__EXERCISE DETAILS__:
Draw out every line with the word "cell" from the listing below.

────────────────────

La -1.943 -8.085 1.526
La -5.96 -7.924 1.515
La -9.944 -7.8 1.546
La -3.931 -4.573 1.499
La -7.934 -4.496 1.515
La -1.913 -1.203 1.498
O -1.934 -12.478 1.614
Mo -12.06 -18.332 2.011
O -11.659 -16.234 2.147
O -7.937 -9.064 2.147
O -7.848 -15.881 2.194
O -9.843 -12.543 2.157
O -5.939 -12.477 2.152
O -11.777 -9.165 2.181
O -4.013 -9.051 2.183
O -5.922 -5.661 2.163
O -1.978 -5.734 2.157
O -10.044 -5.35 2.18
O -3.929 -2.3 2.154
O -13.743 -14.781 3.923
O -9.867 -14.791 3.945
O -5.873 -14.748 3.949
O -11.812 -11.401 3.947
O -3.935 -11.42 3.901
O -13.815 -7.923 3.907
O -9.823 -7.899 3.946
O -5.954 -7.933 3.95
O -3.935 -4.553 3.947
O -7.901 -11.361 3.95
O -7.886 -4.557 3.958
La -13.659 -19.245 4.529
La -11.832 -15.948 4.593
La -7.857 -15.894 4.644
La -13.773 -12.521 4.606
La -9.859 -12.529 4.611
La -5.902 -12.493 4.603
La -11.821 -9.077 4.615
La -7.896 -9.086 4.604
La -3.94 -9.11 4.611
La -9.888 -5.658 4.61
La -5.915 -5.668 4.609
La -3.931 -2.263 4.603
O -11.755 -18.14 5.305
O -11.831 -13.631 6.104
O -7.88 -13.635 6.13
O -13.783 -10.202 6.094
O -9.861 -10.227 6.126
O -5.914 -10.243 6.082
O -7.871 -6.851 6.149
O -3.925 -6.815 6.087
O -5.895 -3.411 6.109
O -14.089 -16.863 6.187
O -11.813 -7.178 6.213
O -4.024 -0.038 6.194
O -9.479 -3.222 6.251
La -15.755 -18.163 7.622
La -13.812 -14.793 7.605
La -15.736 -11.359 7.619
La -13.756 -7.957 7.632
La -9.869 -7.981 7.642
La -5.964 -7.952 7.645
La -11.797 -4.544 7.638
La -7.872 -4.512 7.645
La -9.79 -14.787 7.677
La -11.787 -11.398 7.683
La -7.898 -11.378 7.672
La -5.859 -1.099 7.672
O -15.819 -15.881 8.315
O -11.796 -15.914 8.266
O -13.778 -12.489 8.281
O -9.834 -12.504 8.33
O -5.945 -12.464 8.334
O -15.728 -9.121 8.303
O -7.886 -9.136 8.322
O -13.753 -5.667 8.264
O -9.854 -5.676 8.27
O -5.88 -5.674 8.276
O -11.832 -9.155 8.368
O -7.803 -2.249 8.389
O -15.726 -18.208 10.047
O -13.755 -14.772 10.02
O -9.847 -14.755 10.147
O -17.785 -14.737 10.061
O -15.738 -11.367 10.071
O -11.789 -11.423 10.149
O -17.627 -7.917 10.086
O -13.835 -7.906 10.118
O -9.83 -7.931 10.058
O -7.881 -4.618 10.106
O -7.915 -11.381 10.155
O -11.802 -4.543 10.164
La -15.769 -15.896 10.721
La -11.82 -15.878 10.749
La -17.689 -12.51 10.736
La -13.773 -12.535 10.74
La -13.784 -5.646 10.744
La -17.73 -19.272 10.823
La -15.754 -9.111 10.75
La -11.818 -9.08 10.764
La -7.885 -9.126 10.823
La -9.855 -5.709 10.754
La -7.819 -2.285 10.773
La -9.816 -12.498 10.929
O -17.435 -16.885 12.079
O -13.784 -17.018 12.244
O -11.943 -13.713 12.211
O -15.733 -13.63 12.206
O -17.698 -10.291 12.202
O -10.08 -9.978 12.168
O -19.56 -7.14 12.153

A periodic cell (La23MoO36, charge -3, atomic moments summing to 1.8 μB), relaxed in r2SCAN:
60
Lattice="7.8705 0 -6.1266 -3.9353 6.8161 -6.1266 3.9353 6.8161 6.1266" pbc="T T T"
O 1.906 5.655 -8.386
O 6.019 5.781 -8.34
La 5.728 8.021 -7.925
La 3.97 4.612 -7.703
La 1.952 7.908 -7.654
O 3.859 9.239 -7.309
O 5.659 3.623 -6.305
O 3.878 6.608 -6.16
O 0.096 6.743 -6.206
O 6.155 10.362 -6.028
La 3.967 9.127 -4.787
La 1.959 5.719 -4.67
La 7.859 9.044 -4.662
La 0.011 9.26 -4.692
Mo 7.725 1.275 -4.575
La 3.896 2.318 -4.596
La 5.922 5.615 -4.649
La -1.949 5.661 -4.626
La 6.015 12.47 -4.647
O -1.968 8.077 -4.318
O 5.859 7.947 -4.072
O 1.975 8.049 -4.106
O 3.937 11.372 -4.075
O 7.975 11.253 -3.962
O 5.869 1.375 -3.871
O 0.035 4.518 -3.943
O 3.904 4.549 -3.947
O 7.873 4.603 -3.797
O 1.933 5.809 -2.27
O 3.912 9.115 -2.26
O 5.878 5.775 -2.207
O -0.063 9.081 -2.248
O 7.842 9.061 -2.209
O 2.017 12.553 -2.184
O 0.018 2.303 -2.112
O 3.917 2.287 -2.101
O 9.838 5.775 -2.002
La 1.952 8.013 -1.591
La 5.869 8.016 -1.559
La 3.931 11.372 -1.573
La 3.9 4.626 -1.515
La 7.82 4.714 -1.472
La 0.027 11.385 -1.474
La 1.961 1.182 -1.391
La 0.06 4.567 -1.446
La 9.839 8.083 -1.426
O 2.157 3.762 -0.125
O 1.986 10.185 -0.085
O 3.964 6.945 -0.026
O 7.783 6.936 0.011
O 5.852 10.215 -0.027
O 0.246 13.447 -0.026
O 5.62 3.713 0.106
O 0.113 6.741 0.072
La 5.885 5.751 1.52
La 3.931 9.088 1.538
La 1.905 5.675 1.586
O 1.992 7.978 2.22
O 5.887 8.027 2.242
O 3.908 4.643 2.285

A periodic cell (La23MoO36, charge +4, net moment 1 μB), relaxed in HSE06:
60
Lattice="7.8705 0 -6.1266 -3.9353 6.8161 -6.1266 3.9353 6.8161 6.1266" pbc="T T T"
O 3.944 9.092 -8.489
O 5.902 5.778 -8.415
O 1.878 5.889 -8.404
La 3.908 4.62 -7.682
La 5.882 7.895 -7.515
La 1.97 7.979 -7.412
O 5.641 3.79 -6.245
O 3.962 6.937 -6.165
O 5.835 10.288 -6.153
O -0.009 6.949 -6.07
O 2.019 10.123 -6.118
O 2.124 3.504 -6.045
O 7.784 6.717 -6.04
O 6.753 1.491 -4.765
La 3.953 2.415 -4.718
La -1.97 5.599 -4.648
La 5.914 5.697 -4.616
La 7.876 9.11 -4.589
La 5.859 12.462 -4.626
La 1.969 5.602 -4.49
La 0.077 8.973 -4.527
La 3.941 9.083 -4.502
Mo 8.181 2.418 -4.288
O -0.021 4.541 -3.964
O 7.824 11.387 -3.997
O 7.889 4.223 -3.941
O 3.974 4.607 -3.865
O 5.9 7.976 -3.921
O -2.217 8.099 -3.922
O 3.924 11.367 -3.933
O 1.99 7.89 -3.85
O 4.058 2.265 -2.258
O 0.02 2.25 -2.229
O 9.824 5.683 -2.249
O -0.021 8.984 -2.155
O 7.899 9.102 -2.181
O 1.907 12.524 -2.196
O 6.021 5.694 -2.129
O 1.973 5.54 -1.975
O 3.949 9.115 -2.049
La 2.011 1.153 -1.635
La -0.027 11.245 -1.588
La -0.153 4.514 -1.496
La 4.097 4.581 -1.532
La 5.957 7.992 -1.517
La 9.846 7.976 -1.54
La 3.914 11.416 -1.532
La 7.944 4.561 -1.409
La 1.999 7.884 -1.444
O 0.122 13.435 -0.212
O 1.91 10.315 0.009
O 3.936 6.755 0.054
O 8.072 6.827 0.051
O 1.279 2.966 0.371
La 5.88 5.697 1.518
La 1.999 5.76 1.502
La 3.965 9.094 1.496
O 3.89 4.438 2.073
O 1.978 7.952 2.119
O 5.978 7.985 2.088

A periodic cell (La23MoO36, charge +3), relaxed in HSE06:
60
Lattice="7.8705 0 -6.1266 -3.9353 6.8161 -6.1266 3.9353 6.8161 6.1266" pbc="T T T"
O 5.889 5.807 -8.431
O 1.918 5.903 -8.417
O 3.956 9.117 -8.427
La 3.93 4.617 -7.664
La 5.897 7.922 -7.52
La 1.962 8 -7.442
O 5.668 3.825 -6.237
O 5.873 10.272 -6.164
O -0.015 6.936 -6.069
O 3.966 6.924 -6.142
O 2.033 10.112 -6.113
O 2.121 3.5 -6.042
O 7.788 6.707 -6.027
La 3.929 2.404 -4.668
La -2.024 5.625 -4.704
La 5.973 12.511 -4.674
O 6.589 1.573 -4.566
La 5.908 5.693 -4.611
La 7.9 9.097 -4.573
La 1.953 5.613 -4.496
La 0.085 8.978 -4.52
La 3.967 9.088 -4.523
Mo 8.111 2.431 -4.257
O -0.029 4.55 -3.979
O 7.842 11.345 -3.953
O 3.996 11.372 -3.998
O 7.882 4.235 -3.899
O 3.962 4.605 -3.852
O 2.008 7.899 -3.862
O 5.921 7.971 -3.913
O -2.26 8.136 -3.924
O 9.8 5.683 -2.282
O 2 12.473 -2.294
O 0.011 2.251 -2.241
O 3.996 2.266 -2.202
O -0.007 8.958 -2.177
O 7.925 9.081 -2.155
O 6.013 5.684 -2.109
O 3.974 9.124 -2.078
O 1.961 5.549 -1.977
La 1.925 1.062 -1.59
La 0.009 11.33 -1.568
La 3.963 11.415 -1.589
La -0.172 4.529 -1.521
La 4.075 4.587 -1.518
La 2.013 7.909 -1.459
La 9.89 7.93 -1.501
La 5.974 7.985 -1.512
La 7.962 4.569 -1.384
O 0.098 13.273 -0.203
O 3.935 6.787 0.01
O 1.928 10.285 0.008
O 8.069 6.847 0.051
O 1.116 2.939 0.343
La 5.926 5.69 1.484
La 1.99 5.761 1.483
La 3.96 9.107 1.488
O 3.888 4.452 1.991
O 1.997 7.935 2.122
O 5.962 7.974 2.09

A periodic cell (La23MoO36, charge +2, net moment 1 μB), relaxed in HSE06:
60
Lattice="7.8705 0 -6.1266 -3.9353 6.8161 -6.1266 3.9353 6.8161 6.1266" pbc="T T T"
O 5.9 5.77 -8.398
O 1.936 5.918 -8.438
O 3.942 9.089 -8.447
La 3.931 4.608 -7.66
La 5.884 7.912 -7.561
La 1.971 7.994 -7.402
O 5.653 3.835 -6.229
O 3.939 6.934 -6.153
O 2.068 10.159 -6.155
O 0.028 6.885 -6.074
O 5.851 10.262 -6.145
O 2.118 3.507 -6.047
O 7.795 6.737 -6.029
O 6.595 1.563 -4.703
La 3.927 2.4 -4.653
La -2.017 5.639 -4.666
La 5.969 12.488 -4.686
La 5.925 5.677 -4.604
La 7.891 9.076 -4.574
La 1.94 5.631 -4.482
La -0.004 9.009 -4.52
La 3.961 9.099 -4.524
Mo 8.098 2.404 -4.296
O -2.196 8.073 -3.952
O 7.846 11.336 -3.952
O 3.995 11.379 -3.981
O 7.878 4.291 -3.93
O -0.022 4.533 -3.946
O 1.981 7.925 -3.878
O 5.906 7.964 -3.908
O 3.956 4.606 -3.842
O 2.02 12.497 -2.271
O -0.019 2.241 -2.188
O 4.01 2.266 -2.186
O 9.809 5.662 -2.243
O -0.022 8.981 -2.172
O 7.917 9.076 -2.15
O 6.005 5.692 -2.11
O 3.966 9.142 -2.086
O 1.963 5.586 -1.987
La 0.036 11.337 -1.557
La 3.976 11.442 -1.571
La 1.92 1.1 -1.525
La -0.134 4.513 -1.464
La 4.067 4.594 -1.502
La 2.005 7.933 -1.459
La 9.861 7.912 -1.494
La 5.947 7.984 -1.503
La 7.932 4.521 -1.434
O 0.136 13.265 -0.2
O 3.973 6.805 -0.018
O 1.932 10.252 0.01
O 8.034 6.869 0.088
O 1.397 3.071 0.373
La 1.959 5.686 1.505
La 5.946 5.72 1.498
La 3.932 9.095 1.516
O 3.929 4.484 2.031
O 1.983 7.914 2.132
O 5.945 8.002 2.127

A periodic cell (La23MoO36, charge +1, net moment 2 μB), relaxed in HSE06:
60
Lattice="7.8705 0 -6.1266 -3.9353 6.8161 -6.1266 3.9353 6.8161 6.1266" pbc="T T T"
O 5.918 5.74 -8.37
O 1.934 5.854 -8.375
O 3.979 9.114 -8.333
La 3.93 4.582 -7.655
La 5.897 7.929 -7.581
La 2.031 8.031 -7.587
O 5.657 3.695 -6.234
O 3.955 6.891 -6.154
O 2.064 10.175 -6.174
O 5.904 10.25 -6.177
O 2.057 3.499 -6.124
O 7.807 6.743 -6.047
O -0.066 6.841 -6.044
La 4.018 2.349 -4.627
La -1.996 5.65 -4.647
La 5.919 5.677 -4.618
La -0.025 9.016 -4.581
La 3.944 9.102 -4.568
La 7.885 9.088 -4.597
La 5.99 12.584 -4.649
La 1.941 5.642 -4.542
Mo 8.104 2.41 -4.288
O 6.398 1.472 -4.192
O 7.86 4.32 -3.965
O -0.01 4.523 -3.951
O -2.187 8.041 -3.976
O 3.993 11.391 -3.998
O 3.955 4.593 -3.878
O 1.974 7.92 -3.915
O 5.896 7.96 -3.939
O 7.85 11.351 -3.949
O 9.807 5.663 -2.268
O 1.996 12.5 -2.251
O -0.019 2.232 -2.209
O -0.015 8.995 -2.211
O 7.899 9.072 -2.189
O 3.975 2.282 -2.146
O 5.996 5.697 -2.141
O 3.945 9.129 -2.135
O 1.962 5.602 -2.027
La 0.01 11.337 -1.559
La 3.968 11.422 -1.562
La 1.918 1.117 -1.495
La -0.1 4.482 -1.463
La 4.052 4.605 -1.517
La 1.993 7.936 -1.495
La 9.857 7.921 -1.508
La 5.933 7.996 -1.521
La 7.94 4.525 -1.445
O 0.021 13.309 -0.183
O 3.99 6.821 -0.044
O 1.924 10.245 -0.009
O 8.039 6.896 0.069
O 1.49 3.114 0.303
La 1.95 5.658 1.492
La 5.947 5.719 1.507
La 3.949 9.082 1.506
O 3.938 4.499 2.027
O 1.983 7.915 2.118
O 5.962 7.997 2.131

A periodic cell (La23MoO36, net moment 1 μB), relaxed in HSE06:
60
Lattice="7.8705 0 -6.1266 -3.9353 6.8161 -6.1266 3.9353 6.8161 6.1266" pbc="T T T"
O 3.959 9.106 -8.53
O 5.904 5.778 -8.405
O 1.966 5.726 -8.254
La 1.969 8.005 -7.753
La 3.956 4.563 -7.659
La 5.908 7.994 -7.63
O 5.672 3.705 -6.265
O 5.844 10.14 -6.235
O 1.935 3.441 -6.088
O 7.828 6.81 -6.085
O 4.072 6.911 -6.145
O 2.085 10.172 -6.148
O -0.04 6.82 -6.032
La -2.009 5.638 -4.67
La 5.87 5.686 -4.65
La 3.917 2.342 -4.582
La 1.899 5.663 -4.589
La 0.115 9.096 -4.636
La 3.974 9.069 -4.606
La 7.899 9.058 -4.581
La 5.943 12.559 -4.597
Mo 8.625 2.725 -4.276
O -2.061 8.064 -4.092
O 7.912 4.441 -4.035
O 4.002 11.346 -3.959
O 7.86 11.32 -3.952
O 5.646 1.069 -3.938
O -0.033 4.531 -3.935
O 3.903 4.608 -3.906
O 2.011 7.918 -3.941
O 5.929 7.944 -3.92
O 5.948 5.642 -2.198
O 9.825 5.712 -2.233
O 0.045 9.016 -2.237
O 2.022 12.489 -2.189
O -0.014 2.269 -2.143
O 1.928 5.64 -2.092
O 3.95 9.075 -2.147
O 7.893 9.055 -2.148
O 3.863 2.34 -2.044
La -0.007 11.343 -1.568
La 1.905 1.099 -1.456
La -0.102 4.535 -1.467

────────────────────

__SOLUTION TO THIS PROBLEM__:
A periodic cell (La23MoO36, charge -3, atomic moments summing to 1.8 μB), relaxed in r2SCAN:
A periodic cell (La23MoO36, charge +4, net moment 1 μB), relaxed in HSE06:
A periodic cell (La23MoO36, charge +3), relaxed in HSE06:
A periodic cell (La23MoO36, charge +2, net moment 1 μB), relaxed in HSE06:
A periodic cell (La23MoO36, charge +1, net moment 2 μB), relaxed in HSE06:
A periodic cell (La23MoO36, net moment 1 μB), relaxed in HSE06:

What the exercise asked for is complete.